**ASSIGNMENT:**
Print the lines of the data, starting with the first, up to and including the line where "phi-AgIn₂; I4/mcm; -4.5%" appears.

**DATA FOR THIS EXERCISE:**
━━━━━━━━━━━━━━━━━━━━

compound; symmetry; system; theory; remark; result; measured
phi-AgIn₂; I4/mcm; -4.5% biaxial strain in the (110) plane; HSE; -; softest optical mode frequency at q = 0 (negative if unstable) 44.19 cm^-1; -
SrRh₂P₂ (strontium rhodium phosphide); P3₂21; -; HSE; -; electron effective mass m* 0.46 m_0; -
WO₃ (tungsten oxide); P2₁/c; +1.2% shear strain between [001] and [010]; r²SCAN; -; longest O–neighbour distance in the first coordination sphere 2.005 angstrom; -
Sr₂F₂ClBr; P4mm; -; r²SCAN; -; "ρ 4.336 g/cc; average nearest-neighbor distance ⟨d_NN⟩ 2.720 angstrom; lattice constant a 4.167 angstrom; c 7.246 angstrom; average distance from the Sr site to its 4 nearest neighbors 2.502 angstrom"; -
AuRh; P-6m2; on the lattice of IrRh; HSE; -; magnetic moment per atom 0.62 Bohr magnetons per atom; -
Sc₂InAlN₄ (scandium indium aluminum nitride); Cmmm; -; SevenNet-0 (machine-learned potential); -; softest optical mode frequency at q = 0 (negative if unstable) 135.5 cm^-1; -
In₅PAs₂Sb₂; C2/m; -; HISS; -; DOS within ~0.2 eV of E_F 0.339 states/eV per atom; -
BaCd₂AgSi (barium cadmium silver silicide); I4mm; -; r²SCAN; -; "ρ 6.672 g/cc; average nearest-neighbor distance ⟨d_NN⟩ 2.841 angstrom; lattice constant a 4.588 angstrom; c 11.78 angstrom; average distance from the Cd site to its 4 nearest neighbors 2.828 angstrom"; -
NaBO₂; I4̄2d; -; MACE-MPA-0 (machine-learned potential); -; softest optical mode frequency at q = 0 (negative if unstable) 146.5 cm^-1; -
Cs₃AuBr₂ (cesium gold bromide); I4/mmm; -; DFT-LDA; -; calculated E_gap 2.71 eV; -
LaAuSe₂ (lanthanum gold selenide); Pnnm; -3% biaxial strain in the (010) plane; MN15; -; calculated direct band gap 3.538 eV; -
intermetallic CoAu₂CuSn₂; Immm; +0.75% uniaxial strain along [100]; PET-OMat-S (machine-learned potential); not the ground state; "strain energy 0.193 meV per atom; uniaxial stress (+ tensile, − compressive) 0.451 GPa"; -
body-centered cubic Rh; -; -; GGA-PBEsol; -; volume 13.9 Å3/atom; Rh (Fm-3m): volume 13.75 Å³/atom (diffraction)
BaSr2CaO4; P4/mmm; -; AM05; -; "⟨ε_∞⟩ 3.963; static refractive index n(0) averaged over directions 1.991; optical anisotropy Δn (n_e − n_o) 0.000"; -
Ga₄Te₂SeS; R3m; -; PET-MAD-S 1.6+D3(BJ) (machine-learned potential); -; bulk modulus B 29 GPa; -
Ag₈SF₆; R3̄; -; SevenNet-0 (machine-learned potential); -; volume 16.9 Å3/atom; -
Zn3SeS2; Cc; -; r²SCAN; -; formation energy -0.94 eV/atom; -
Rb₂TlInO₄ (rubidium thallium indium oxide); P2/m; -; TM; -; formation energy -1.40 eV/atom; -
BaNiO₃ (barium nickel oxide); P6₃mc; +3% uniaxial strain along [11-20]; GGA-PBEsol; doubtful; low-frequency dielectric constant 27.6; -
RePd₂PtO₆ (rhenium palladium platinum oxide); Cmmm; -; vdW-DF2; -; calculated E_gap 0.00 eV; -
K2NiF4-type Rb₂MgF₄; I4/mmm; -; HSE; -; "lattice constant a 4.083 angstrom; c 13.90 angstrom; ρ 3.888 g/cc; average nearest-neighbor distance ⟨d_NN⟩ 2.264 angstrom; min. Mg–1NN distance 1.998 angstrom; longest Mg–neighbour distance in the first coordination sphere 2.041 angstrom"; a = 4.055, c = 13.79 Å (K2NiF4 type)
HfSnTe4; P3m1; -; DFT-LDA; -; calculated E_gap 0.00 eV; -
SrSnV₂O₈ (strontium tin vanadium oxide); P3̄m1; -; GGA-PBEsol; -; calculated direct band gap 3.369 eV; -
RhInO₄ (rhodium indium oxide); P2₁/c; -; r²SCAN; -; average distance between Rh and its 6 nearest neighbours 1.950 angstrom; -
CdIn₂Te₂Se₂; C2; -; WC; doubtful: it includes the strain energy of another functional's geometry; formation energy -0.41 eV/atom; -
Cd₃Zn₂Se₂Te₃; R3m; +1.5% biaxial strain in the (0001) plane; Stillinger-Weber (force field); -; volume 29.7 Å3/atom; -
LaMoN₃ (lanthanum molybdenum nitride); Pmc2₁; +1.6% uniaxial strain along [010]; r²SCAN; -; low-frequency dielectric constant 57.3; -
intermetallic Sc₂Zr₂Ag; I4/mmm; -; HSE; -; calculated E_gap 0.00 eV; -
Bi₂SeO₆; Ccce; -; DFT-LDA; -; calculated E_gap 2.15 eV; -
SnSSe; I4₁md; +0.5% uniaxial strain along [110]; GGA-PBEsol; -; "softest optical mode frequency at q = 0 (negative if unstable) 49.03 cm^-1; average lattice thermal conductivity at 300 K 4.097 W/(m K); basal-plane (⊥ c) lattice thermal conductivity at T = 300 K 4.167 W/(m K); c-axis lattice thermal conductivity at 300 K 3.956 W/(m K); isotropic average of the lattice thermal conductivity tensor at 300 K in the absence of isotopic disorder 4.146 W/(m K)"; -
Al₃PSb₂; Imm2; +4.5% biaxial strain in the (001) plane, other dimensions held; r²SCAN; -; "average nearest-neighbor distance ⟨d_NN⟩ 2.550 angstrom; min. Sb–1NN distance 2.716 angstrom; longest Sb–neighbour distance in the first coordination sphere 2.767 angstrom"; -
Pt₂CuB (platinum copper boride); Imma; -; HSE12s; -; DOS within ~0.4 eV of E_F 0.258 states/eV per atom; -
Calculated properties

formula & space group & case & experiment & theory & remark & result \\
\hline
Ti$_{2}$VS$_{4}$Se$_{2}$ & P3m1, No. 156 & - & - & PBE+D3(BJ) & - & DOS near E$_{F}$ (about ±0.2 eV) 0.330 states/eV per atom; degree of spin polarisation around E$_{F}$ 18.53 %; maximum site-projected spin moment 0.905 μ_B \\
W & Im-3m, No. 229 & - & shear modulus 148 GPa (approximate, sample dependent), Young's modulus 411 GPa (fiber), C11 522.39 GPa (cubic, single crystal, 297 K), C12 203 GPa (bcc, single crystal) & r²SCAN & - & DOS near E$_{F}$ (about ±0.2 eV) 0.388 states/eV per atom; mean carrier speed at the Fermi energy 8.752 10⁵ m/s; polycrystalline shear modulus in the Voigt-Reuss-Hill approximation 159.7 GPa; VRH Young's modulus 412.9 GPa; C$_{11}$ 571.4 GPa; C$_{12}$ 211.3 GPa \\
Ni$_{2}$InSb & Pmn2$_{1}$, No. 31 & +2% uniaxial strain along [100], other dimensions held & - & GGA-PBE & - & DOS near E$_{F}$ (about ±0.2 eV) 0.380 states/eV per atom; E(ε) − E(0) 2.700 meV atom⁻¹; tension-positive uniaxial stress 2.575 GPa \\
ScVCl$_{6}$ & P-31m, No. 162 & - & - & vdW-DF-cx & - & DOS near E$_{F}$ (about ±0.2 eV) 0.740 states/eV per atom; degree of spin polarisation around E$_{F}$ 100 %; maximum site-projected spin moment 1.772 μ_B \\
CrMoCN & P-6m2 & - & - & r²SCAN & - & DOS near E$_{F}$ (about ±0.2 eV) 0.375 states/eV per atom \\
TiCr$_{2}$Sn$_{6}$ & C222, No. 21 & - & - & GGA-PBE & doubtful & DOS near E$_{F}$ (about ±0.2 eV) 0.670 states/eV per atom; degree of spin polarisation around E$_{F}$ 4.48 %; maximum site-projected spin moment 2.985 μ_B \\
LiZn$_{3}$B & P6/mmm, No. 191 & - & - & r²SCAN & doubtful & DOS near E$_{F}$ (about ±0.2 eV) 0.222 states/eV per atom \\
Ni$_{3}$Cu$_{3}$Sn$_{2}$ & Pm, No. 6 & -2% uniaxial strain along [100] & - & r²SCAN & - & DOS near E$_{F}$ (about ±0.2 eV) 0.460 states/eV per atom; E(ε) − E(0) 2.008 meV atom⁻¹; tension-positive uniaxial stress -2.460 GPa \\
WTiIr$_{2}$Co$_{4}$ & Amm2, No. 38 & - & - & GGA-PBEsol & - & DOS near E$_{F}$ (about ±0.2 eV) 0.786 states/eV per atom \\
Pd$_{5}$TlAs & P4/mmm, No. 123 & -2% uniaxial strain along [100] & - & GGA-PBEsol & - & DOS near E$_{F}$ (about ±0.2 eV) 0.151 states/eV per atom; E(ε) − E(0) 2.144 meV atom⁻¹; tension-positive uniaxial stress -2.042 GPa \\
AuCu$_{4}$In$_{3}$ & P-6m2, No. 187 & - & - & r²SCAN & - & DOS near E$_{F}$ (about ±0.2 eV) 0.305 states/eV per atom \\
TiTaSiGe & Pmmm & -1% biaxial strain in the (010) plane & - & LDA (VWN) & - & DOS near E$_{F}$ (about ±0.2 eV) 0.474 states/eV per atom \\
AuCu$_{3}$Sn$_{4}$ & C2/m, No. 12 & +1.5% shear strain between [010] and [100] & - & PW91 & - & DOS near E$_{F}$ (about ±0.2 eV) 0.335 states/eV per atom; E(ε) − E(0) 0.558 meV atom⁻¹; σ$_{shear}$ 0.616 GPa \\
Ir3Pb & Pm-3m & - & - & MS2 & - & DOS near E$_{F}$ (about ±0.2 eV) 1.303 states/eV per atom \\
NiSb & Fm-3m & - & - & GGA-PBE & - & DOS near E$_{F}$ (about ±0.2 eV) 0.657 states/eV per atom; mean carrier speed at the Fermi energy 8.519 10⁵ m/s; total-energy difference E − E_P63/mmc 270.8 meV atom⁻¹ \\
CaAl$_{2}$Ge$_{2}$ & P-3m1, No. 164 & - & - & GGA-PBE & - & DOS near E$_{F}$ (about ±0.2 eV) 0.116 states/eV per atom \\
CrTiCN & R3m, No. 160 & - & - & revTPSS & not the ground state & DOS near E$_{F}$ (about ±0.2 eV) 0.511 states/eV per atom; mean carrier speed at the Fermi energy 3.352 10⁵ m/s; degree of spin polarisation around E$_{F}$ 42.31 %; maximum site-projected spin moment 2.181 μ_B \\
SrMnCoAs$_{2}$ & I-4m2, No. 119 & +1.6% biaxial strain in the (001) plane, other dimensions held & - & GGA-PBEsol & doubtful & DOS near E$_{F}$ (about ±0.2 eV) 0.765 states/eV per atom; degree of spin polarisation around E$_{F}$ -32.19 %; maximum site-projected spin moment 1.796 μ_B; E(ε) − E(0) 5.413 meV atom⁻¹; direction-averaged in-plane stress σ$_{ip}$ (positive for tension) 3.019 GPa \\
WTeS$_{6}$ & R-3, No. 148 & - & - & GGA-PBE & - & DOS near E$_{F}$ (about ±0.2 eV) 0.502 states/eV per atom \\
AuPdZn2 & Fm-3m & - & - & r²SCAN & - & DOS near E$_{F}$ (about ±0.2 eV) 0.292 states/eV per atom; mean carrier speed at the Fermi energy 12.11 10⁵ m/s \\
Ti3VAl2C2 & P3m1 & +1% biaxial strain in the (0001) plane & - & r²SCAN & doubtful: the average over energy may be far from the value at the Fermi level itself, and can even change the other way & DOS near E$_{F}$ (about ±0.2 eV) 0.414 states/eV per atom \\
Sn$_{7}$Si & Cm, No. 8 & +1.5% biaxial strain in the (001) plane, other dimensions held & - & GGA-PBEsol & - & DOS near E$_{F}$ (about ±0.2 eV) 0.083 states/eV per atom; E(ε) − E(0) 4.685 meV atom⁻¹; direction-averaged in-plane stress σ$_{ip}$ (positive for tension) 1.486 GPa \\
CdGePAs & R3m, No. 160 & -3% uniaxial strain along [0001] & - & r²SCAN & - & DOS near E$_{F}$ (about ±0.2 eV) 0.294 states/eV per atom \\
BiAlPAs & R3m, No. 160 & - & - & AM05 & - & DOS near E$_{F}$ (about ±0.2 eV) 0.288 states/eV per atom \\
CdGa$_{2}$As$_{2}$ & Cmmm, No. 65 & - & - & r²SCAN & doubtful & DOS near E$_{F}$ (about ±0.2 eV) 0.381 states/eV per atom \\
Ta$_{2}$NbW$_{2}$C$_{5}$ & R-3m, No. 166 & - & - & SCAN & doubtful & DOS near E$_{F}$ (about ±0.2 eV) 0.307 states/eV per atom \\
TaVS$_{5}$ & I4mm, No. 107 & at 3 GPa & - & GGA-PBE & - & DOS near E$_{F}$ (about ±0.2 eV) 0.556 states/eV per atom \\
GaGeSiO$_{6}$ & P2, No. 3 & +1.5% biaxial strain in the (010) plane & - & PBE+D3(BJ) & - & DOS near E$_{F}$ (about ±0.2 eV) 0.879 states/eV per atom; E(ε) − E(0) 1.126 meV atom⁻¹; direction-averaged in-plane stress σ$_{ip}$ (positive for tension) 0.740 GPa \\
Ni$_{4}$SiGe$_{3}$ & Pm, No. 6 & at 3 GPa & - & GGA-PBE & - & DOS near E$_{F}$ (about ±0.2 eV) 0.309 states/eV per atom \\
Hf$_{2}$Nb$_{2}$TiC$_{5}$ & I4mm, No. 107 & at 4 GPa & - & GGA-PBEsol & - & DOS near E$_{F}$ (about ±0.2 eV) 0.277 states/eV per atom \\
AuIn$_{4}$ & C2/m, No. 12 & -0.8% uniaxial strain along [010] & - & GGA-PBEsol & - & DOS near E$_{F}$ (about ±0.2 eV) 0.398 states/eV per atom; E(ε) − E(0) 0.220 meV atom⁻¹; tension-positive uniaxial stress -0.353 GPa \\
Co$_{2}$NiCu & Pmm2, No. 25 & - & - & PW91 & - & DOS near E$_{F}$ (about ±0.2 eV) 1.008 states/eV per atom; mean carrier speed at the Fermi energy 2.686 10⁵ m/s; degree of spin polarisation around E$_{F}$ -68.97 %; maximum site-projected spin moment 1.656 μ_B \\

━━━━━━━━━━━━━━━━━━━━

**ANSWER BOX:**
compound; symmetry; system; theory; remark; result; measured
phi-AgIn₂; I4/mcm; -4.5% biaxial strain in the (110) plane; HSE; -; softest optical mode frequency at q = 0 (negative if unstable) 44.19 cm^-1; -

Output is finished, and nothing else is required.